Calculator Inputs
This page uses a single-column section flow, while input groups switch to three columns on large screens, two on smaller screens, and one on mobile.
Example Data Table
Use this sample to test the calculator and verify the result flow.
| Planning Item | Example Value |
|---|---|
| Incoming Units | 4,200 |
| Monthly Demand | 9,000 |
| Days in Month | 30 |
| Lead Time Days | 12 |
| Safety Stock Days | 8 |
| Reorder Cycle Days | 15 |
| Capacity Buffer % | 10 |
| Allocation Objective | Balanced |
| Warehouse | Usable Capacity | Current Stock | Reserved Stock | Demand Share % | Storage | Handling | Shipping | Service Score | Priority |
|---|---|---|---|---|---|---|---|---|---|
| East Hub | 4,000 | 900 | 200 | 40 | 0.85 | 0.55 | 1.45 | 9 | 5 |
| Central Hub | 5,200 | 1,100 | 250 | 35 | 0.75 | 0.60 | 1.35 | 8 | 4 |
| West Hub | 3,600 | 600 | 150 | 25 | 0.90 | 0.50 | 1.70 | 7 | 3 |
Formula Used
1) Daily demand
Daily Demand = Monthly Demand ÷ Days in Month
2) Target network stock
Target Network Stock = Daily Demand × (Lead Time + Safety Stock Days + Reorder Cycle Days)
3) Buffered capacity
Buffered Capacity = Usable Capacity × (1 − Capacity Buffer %)
4) Free capacity
Free Capacity = Buffered Capacity − Current Stock − Reserved Stock
5) Landed variable cost
Landed Cost / Unit = Storage + Handling + Shipping
6) Composite warehouse score
Score = weighted mix of demand factor, service, capacity, inverse cost, and priority. The exact weights change with the selected objective.
7) Allocation logic
Incoming units are distributed using each warehouse score, but never above free capacity. Any excess beyond buffered free capacity becomes unallocated overflow.
How to Use This Calculator
Step 1
Enter the incoming inventory quantity for the current replenishment cycle.
Step 2
Add network demand, planning days, lead time, safety days, and reorder cycle days.
Step 3
Set a capacity buffer so the model preserves storage headroom for peaks and slotting changes.
Step 4
Complete all warehouse rows with capacity, stock, demand share, cost, service score, and priority weight.
Step 5
Choose an objective. Balanced is general planning, Lowest Cost reduces expense, Fastest Service favors service, and Capacity Protection preserves room.
Step 6
Click Calculate Allocation. Review the summary, graph, detailed table, score table, and export the results to CSV or PDF.
FAQs
1. What does this calculator optimize?
It balances incoming units across warehouses using demand share, service quality, free capacity, unit cost, and business priority. The selected objective changes the weighting mix.
2. Why is there a capacity buffer?
The buffer leaves operational headroom for slotting changes, cycle count issues, returns, and inbound volatility.

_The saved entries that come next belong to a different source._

DFT results

We ran HSE06 on r²SCAN geometries on an O atom (bonded to 2 In and 1 Zn; 3.37 Å from the defect) at an O vacancy holding one H (charge -1; as H on metal; the missing O was bonded to 1 In, 1 Ga and 2 Zn; nearest metals Zn at 1.9 Å, Ga at 1.9 Å, In at 2.3 Å, Zn at 2.4 Å and Ga at 3.5 Å) in low-density amorphous structure of InGaZnO4 at 5.53 grams per cubic centimetre (remark: such values missed their lab check; a learned potential made the glass; it may ionize in a larger cell; metals trap two of the electrons, and in HSE06 such forms are almost never as stable as charge +1) and found that its oxygen-17 quadrupolar coupling C_Q is 5.33 MHz.

We ran RPBE//r²SCAN+rVV10 on the etch step (*O)3Si(OH) + HCl(g) → (*O)3SiCl + H2O(g) (HCl replacing OH) on amorphous SiO2 with a surface OH concentration of 4.1 × 10¹⁴ cm⁻² (one Si at the site coordinated before the step to O at 1.59, 1.61, 1.64 and 1.65 Å, 1.45 nm² simulation cell) (remark: r2SCAN+rVV10 missed its lab check on barriers; a lower path may exist; one patch of a glass that a learned potential made; one site of one small amorphous model; the surface is metastable, as it has a lower form) and found that its activation energy Ea, referenced to the adsorbed state is 1.57 eV, its energy of the transition state relative to the isolated reactants is 1.40 eV and its reverse barrier height referenced to the adsorbed products is 0.97 eV.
DFT results

Formula  System  Method  Remark  Reaction energy (each species adsorbed separately) [eV]
the reaction Ni(dmap)* → Ni(CH3N(CH3)CH2C(CH3)O)* + H* on Si-terminated NiSi2(111)  dmap: 1-dimethylamino-2-propoxide  RPBE//rev-vdW-DF2  this method puts whole depositions too far uphill  0.79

It prevents the recommendation from filling every usable location.
3. What happens if demand shares do not total 100%?
The calculator normalizes them automatically. That keeps relative demand importance intact while ensuring the scoring and target stock calculations still work correctly.
4. What are reserved units?
Reserved units are stock already committed to orders, channels, or internal holds. They consume capacity, but the model does not treat them as new incoming inventory to allocate.

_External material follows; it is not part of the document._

Computed values

* La6Sb5As in C2/m: r2SCAN+rVV10 elastic stiffness constant C46 18.9 GPa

- SiMe3(NHSiMe3) adsorbed on a free monolayer of MoS2, with one top S in 16 missing, molecular adsorption, coverage 0.72 nm⁻²: r2SCAN+rVV10 shortest nonbonded distance from adsorbate H to surface S 2.84 Å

5. Why can overflow remain unallocated?
If incoming units exceed buffered free capacity, the excess cannot be placed safely. The tool flags those units so you can plan overflow storage, transfers, or another receipt window.
6. When should I use Lowest Cost mode?
Use it when freight, handling, and storage expense matter more than speed. This mode gives a stronger advantage to warehouses with lower unit economics.
7. When should I use Fastest Service mode?
Use it when customer delivery experience matters most. Warehouses with higher service scores receive more weight, even if their unit cost is not the cheapest.
8. Can I use this for transfer planning too?
Yes. Treat transfer stock as incoming units and update current or reserved positions before calculation. The output becomes a practical guide for where the stock should land.